◆ PROBLEM TO WORK ON ◆
Using the passage on common stock risks, respond to the following questions.
1. On which market does the common stock currently trade?
2. At whose discretion will any payment of future dividends be?
3. What will the issuance of common stock upon conversion of the convertible notes cause?

(Beginning of TEXT UNDER STUDY)

Our common stock currently trades on the NYSE MKT, although our common stock’s trading volume is very low.   Liquid and active trading markets usually result in less price volatility and more efficiency in carrying out investors’ purchase and sale orders. However, our common stock may continue to have limited trading volume, and many investors may not be interested in owning our common stock because of the inability to acquire or sell a substantial block of our common stock at one time.  Such illiquidity could have an adverse effect on the market price of our common stock.  In addition, a shareholder may not be able to borrow funds using our common stock as collateral because lenders may be unwilling to accept the pledge of securities having such a limited market.  We cannot assure you that an active trading market for our common stock will develop or, if one develops, be sustained.
 
We do not presently intend to pay any cash dividends on or repurchase any shares of our common stock.
 
We do not presently intend to pay any cash dividends on our common stock or to repurchase any shares of our common stock.  Any payment of future dividends will be at the discretion of the Board of Directors and will depend on, among other things, our earnings, financial condition, capital requirements, level of indebtedness, statutory and contractual restrictions applying to the payment of dividends and other considerations that our Board of Directors deems relevant.  Cash dividend payments in the future may only be made out of legally available funds and, if we experience substantial losses, such funds may not be available.  Accordingly, you may have to sell some or all of your common stock in order to generate cash flow from your investment, and there is no guarantee that the price of our common stock that will prevail in the market will ever exceed the price paid by you.
 
The issuance of common stock upon conversion of our convertible notes will cause immediate and substantial dilution.

(End of TEXT UNDER STUDY)
(Beginning of DATASET SECTION)

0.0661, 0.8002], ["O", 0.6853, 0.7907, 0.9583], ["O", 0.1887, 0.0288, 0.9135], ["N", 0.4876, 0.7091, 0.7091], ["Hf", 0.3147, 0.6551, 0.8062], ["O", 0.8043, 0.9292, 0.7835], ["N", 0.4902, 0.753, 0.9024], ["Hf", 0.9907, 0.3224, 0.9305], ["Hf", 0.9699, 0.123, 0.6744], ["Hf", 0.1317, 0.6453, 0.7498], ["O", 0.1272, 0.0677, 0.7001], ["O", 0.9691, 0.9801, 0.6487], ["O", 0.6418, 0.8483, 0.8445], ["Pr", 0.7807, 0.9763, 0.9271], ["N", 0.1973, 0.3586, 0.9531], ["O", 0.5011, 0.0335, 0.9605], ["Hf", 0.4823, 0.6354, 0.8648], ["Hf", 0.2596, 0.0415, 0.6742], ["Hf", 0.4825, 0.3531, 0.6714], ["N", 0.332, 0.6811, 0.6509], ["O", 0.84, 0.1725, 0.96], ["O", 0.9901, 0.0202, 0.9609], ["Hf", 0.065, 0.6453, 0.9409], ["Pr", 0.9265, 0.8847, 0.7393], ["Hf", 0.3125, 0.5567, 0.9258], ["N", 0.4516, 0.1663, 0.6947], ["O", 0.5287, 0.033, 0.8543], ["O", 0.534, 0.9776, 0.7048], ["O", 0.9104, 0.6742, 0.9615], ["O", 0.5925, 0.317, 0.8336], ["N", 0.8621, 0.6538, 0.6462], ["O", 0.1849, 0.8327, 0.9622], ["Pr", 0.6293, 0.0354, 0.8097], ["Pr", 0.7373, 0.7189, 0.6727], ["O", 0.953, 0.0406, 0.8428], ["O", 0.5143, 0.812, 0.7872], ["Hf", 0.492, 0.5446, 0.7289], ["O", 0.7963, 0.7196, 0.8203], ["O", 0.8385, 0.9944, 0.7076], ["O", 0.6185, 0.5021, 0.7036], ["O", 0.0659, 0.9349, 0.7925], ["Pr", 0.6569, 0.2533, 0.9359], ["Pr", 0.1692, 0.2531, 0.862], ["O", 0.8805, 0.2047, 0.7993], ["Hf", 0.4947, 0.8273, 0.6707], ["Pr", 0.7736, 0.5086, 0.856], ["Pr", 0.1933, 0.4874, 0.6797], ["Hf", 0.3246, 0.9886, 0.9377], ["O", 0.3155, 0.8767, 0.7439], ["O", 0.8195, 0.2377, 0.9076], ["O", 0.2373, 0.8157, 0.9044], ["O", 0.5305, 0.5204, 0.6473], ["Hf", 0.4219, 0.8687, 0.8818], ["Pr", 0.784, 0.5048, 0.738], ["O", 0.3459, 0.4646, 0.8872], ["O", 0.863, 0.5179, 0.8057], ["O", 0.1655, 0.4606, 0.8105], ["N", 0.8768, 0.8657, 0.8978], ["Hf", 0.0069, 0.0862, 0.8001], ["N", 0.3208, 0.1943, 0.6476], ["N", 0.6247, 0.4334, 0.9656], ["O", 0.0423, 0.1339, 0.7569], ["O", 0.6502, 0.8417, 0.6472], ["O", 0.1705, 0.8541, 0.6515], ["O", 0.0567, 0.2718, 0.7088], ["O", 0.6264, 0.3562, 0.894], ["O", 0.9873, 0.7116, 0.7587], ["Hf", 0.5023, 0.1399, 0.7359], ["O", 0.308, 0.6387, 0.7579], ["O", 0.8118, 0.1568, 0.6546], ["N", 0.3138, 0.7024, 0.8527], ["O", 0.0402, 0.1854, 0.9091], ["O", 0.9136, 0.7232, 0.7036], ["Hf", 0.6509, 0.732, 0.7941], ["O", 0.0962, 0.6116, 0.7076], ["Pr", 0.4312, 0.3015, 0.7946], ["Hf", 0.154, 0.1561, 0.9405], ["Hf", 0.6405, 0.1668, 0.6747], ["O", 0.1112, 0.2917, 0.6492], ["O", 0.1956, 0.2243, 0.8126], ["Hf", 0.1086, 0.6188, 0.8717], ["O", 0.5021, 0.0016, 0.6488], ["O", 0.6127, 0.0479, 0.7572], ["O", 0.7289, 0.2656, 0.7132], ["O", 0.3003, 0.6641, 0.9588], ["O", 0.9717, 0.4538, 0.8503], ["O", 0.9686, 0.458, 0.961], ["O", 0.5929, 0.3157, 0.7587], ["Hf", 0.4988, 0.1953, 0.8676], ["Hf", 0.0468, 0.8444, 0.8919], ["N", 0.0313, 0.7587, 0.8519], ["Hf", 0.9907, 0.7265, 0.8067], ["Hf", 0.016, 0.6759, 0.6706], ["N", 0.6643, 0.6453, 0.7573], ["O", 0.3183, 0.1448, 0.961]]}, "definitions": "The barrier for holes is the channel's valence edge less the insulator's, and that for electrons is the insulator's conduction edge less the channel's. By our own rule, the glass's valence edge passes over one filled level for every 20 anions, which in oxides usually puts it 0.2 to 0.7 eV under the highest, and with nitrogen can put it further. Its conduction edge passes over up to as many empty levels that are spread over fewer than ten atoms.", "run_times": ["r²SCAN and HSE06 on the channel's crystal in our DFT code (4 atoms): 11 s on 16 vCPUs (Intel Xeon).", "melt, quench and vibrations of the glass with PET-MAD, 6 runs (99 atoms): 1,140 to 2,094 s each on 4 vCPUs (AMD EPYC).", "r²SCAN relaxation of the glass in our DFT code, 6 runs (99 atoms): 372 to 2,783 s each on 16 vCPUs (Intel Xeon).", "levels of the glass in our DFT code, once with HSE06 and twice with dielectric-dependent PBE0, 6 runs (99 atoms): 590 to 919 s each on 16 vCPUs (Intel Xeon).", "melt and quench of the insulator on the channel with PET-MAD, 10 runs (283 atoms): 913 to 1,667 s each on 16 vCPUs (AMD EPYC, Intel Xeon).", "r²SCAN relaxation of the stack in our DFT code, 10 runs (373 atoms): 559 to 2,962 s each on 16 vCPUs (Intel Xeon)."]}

(End of DATASET SECTION)

◆ RESPONSE FOR THIS EXERCISE ◆
1. The NYSE MKT.
2. The Board of Directors.
3. Immediate and substantial dilution.